I have some "heavy" requests to the database that I'm going to execute using Celery. Taking into account that they are "heavy" I want to execute them sequentially (one by one). One possible solution is to specify --concurrency=1 in the command line to Celery. And it works. But there is a problem: while the tasks are being executed all the following requests return None:
from celery.task.control import inspect
# Inspect all nodes.
i = inspect()
print(i.scheduled()) # None
print(i.active()) # None
print(i.reserved()) # None
print(i.registered()) # None
Also, running celery inspect ping returns Error: No nodes replied within time constraint. So that I can't receive any information on the Celery queue state.

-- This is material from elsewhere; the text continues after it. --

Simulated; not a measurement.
{"formula": "Li2PO2N", "space_group": "Cmc2_1", "property": "Seebeck coefficient against doping and temperature", "of": {"carriers": "holes"}, "method": {"name": "Boltzmann equation at a constant relaxation time, on r²SCAN's bands with spin–orbit coupling", "program": "The DFT code and BoltzTraP2 26.3.1", "known_error": "In our only tests with gaps over 1 eV in r²SCAN, on three oxides and TiCoSb, whose gaps reach 2.2 eV, it fell short of all 14 measured coefficients, typically by a third."}, "notes": ["BoltzTraP2 interpolated the bands from 177 k-points that symmetry leaves distinct, and misses further points near the edges by about 1 meV.", "Each mass is that of one parabolic band with as many holes and the same conductivity or Seebeck coefficient.", "The values without an axis are for grains of all orientations side by side.", "While one sign of carrier conducts, the coefficient depends on how the relaxation time changes with energy, and not on its length. The second set of values has scattering in proportion to the density of states, which in doped crystals missed measurements by more, nearly always falling short, and sometimes had the wrong sign.", "Doping only moves the Fermi level in the static crystal's bands, which is crude at 10²¹ per cm³. Phonon drag and polarons are left out, and whether the crystal can be so doped or so heated isn't calculated.", "The remaining notes are on the crystal's structure and ground state.", "The gap in r²SCAN is typically 20 to 30% too narrow, by our tests."], "caution": "Some of these results are doubtful; see the notes after them.", "structure": {"cell": {"a": 9.012, "b": 5.384, "c": 4.701}, "sites": [["Li", "8b", 0.1663, 0.1585, 0], ["P", "4a", 0, 0.3448, 0.498], ["O", "8b", 0.1397, 0.1931, 0.4158], ["N", "4a", 0, 0.385, 0.8423]], "relaxed_in": "r²SCAN", "starting_structure": "a calculated one from the Materials Project"}, "values": {"net_doping_per_cm3": [1e+18, 1e+19, 1e+20, 1e+21], "seebeck_coefficient_microvolt_per_K": {"300 K": [825, 626, 429, 238], "600 K": [891, 693, 494, 297], "900 K": [911, 712, 514, 315]}, "seebeck_coefficient_with_scattering_by_density_of_states_microvolt_per_K": {"300 K": [786, 588, 393, 222], "600 K": [927, 729, 531, 337], "900 K": [947, 749, 550, 351]}, "seebeck_coefficient_by_axis_microvolt_per_K": {"a": {"300 K": [776, 578, 379, 180], "600 K": [810, 612, 413, 211], "900 K": [825, 627, 428, 226]}, "b": {"300 K": [831, 633, 435, 243], "600 K": [889, 690, 492, 293], "900 K": [904, 705, 507, 307]}, "c": {"300 K": [845, 647, 450, 261], "600 K": [912, 713, 515, 317], "900 K": [927, 728, 530, 330]}}, "conductivity_over_relaxation_time_1e18_per_ohm_m_s": {"300 K": [0.0026, 0.026, 0.26, 2.4], "600 K": [0.0021, 0.021, 0.21, 2.0], "900 K": [0.0019, 0.019, 0.19, 1.9]}, "conductivity_over_relaxation_time_by_axis_1e18_per_ohm_m_s": {"a": {"300 K": [0.0018, 0.018, 0.18, 1.6], "600 K": [0.00085, 0.0085, 0.084, 0.77], "900 K": [0.00054, 0.0054, 0.053, 0.5]}, "b": {"300 K": [0.0022, 0.022, 0.22, 2.1], "600 K": [0.0018, 0.018, 0.18, 1.7], "900 K": [0.0016, 0.016, 0.16, 1.6]}, "c": {"300 K": [0.0038, 0.038, 0.37, 3.6], "600 K": [0.0036, 0.036, 0.36, 3.6], "900 K": [0.0037, 0.037, 0.37, 3.7]}}, "fermi_level_below_the_valence_band_top_eV": {"300 K": [-0.19, -0.13, -0.07, 0.0], "600 K": [-0.43, -0.31, -0.19, -0.07], "900 K": [-0.68, -0.5, -0.32, -0.14]}, "conductivity_mass_in_electron_masses": {"300 K": [11, 11, 11, 12], "600 K": [14, 14, 14, 14], "900 K": [14, 14, 15, 15]}, "seebeck_mass_in_electron_masses": {"300 K": [13, 13, 13, 13], "600 K": [11, 11, 11, 11], "900 K": [8.4, 8.4, 8.4, 8.2]}, "highest_power_factor_over_relaxation_time_1e10_W_per_m_K2_s": {"300 K": 14, "600 K": 18, "900 K": 19}, "doping_at_that_power_factor_per_cm3": {"300 K": 1e+21, "600 K": 1e+21, "900 K": 1e+21}, "seebeck_coefficient_at_that_power_factor_microvolt_per_K": {"300 K": 238, "600 K": 297, "900 K": 315}, "gap_of_these_bands_eV": 6.53}, "ground_state": {"method": "r²SCAN", "program": "dft", "energy_above_hull_meV_per_atom": 0, "magnetic_order": "none"}, "notes_on_the_results": {"notes": ["The holes are so heavy that they may hop rather than move in bands, which the calculation assumes.", "The bands have a gap of 6.53 eV, against a gap of 6.53 eV without spin–orbit coupling.", "Within 0.3 eV of their top, the valence bands have maxima at a point near k = (0.02, 0, 0.31) (2 valleys) and at the zone-boundary point k = (0, 0, 0.5) (one valley, in one spin–orbit branch, 0.09 eV lower). Here k is in the reciprocal axes of the conventional cell. Valleys with a barrier of under 15 meV between them count as one. Where the coupling parts the spins, a valley that is named for a point may lie beside it.", "The highest power factor is sought among the dopings of 10¹⁷ to 10²¹ per cm³ that give the coefficient the carriers' own sign, and leave the Fermi level within 0.5 eV of the gap. At 300, 600 and 900 K it is still rising at one of those limits."]}, "run_times": {"this_property": ["r²SCAN+SOC single point with band energies, 3 runs (12 atoms, 96 k-points): from 8 s (bands at 37 k-points) to 16 s (bands at 104 k-points) on 16 vCPUs (AMD EPYC), summing to 34 s.", "BoltzTraP2, band interpolation and Boltzmann transport (12 atoms, 12 bands, 177 irreducible k-points): 8 s on 4 vCPUs (Intel Xeon).", "BoltzTraP2, band interpolation and search for valleys (12 atoms, 12 bands, 177 irreducible k-points): 4 s on 4 vCPUs (Intel Xeon).", "Together these used 9.9 vCPU-minutes."]}}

There are my test python modules:
celeryconfig.py
#BROKER_URL = 'redis://localhost:6379/0'
BROKER_URL = 'amqp://'
#CELERY_RESULT_BACKEND = "redis"
CELERY_RESULT_BACKEND = "amqp://"
# for php
CELERY_TASK_RESULT_EXPIRES = None
CELERY_TASK_SERIALIZER = 'json'
CELERY_RESULT_SERIALIZER = 'json'
CELERY_ACKS_LATE = True
tasks.py
from celery import Celery
from time import sleep
app = Celery('hello')
app.config_from_object('celeryconfig')
@app.task
def add(x, y):
sleep(30)
return x + y
client.py
from tasks import add
result=add.delay(4, 4)
result=add.delay(4, 4)
result=add.delay(4, 4)
result=add.delay(4, 4)
result=add.delay(4, 4)
result=add.delay(4, 4)
So, the question is, how to run the tasks one by one AND be able to check the state of the queue?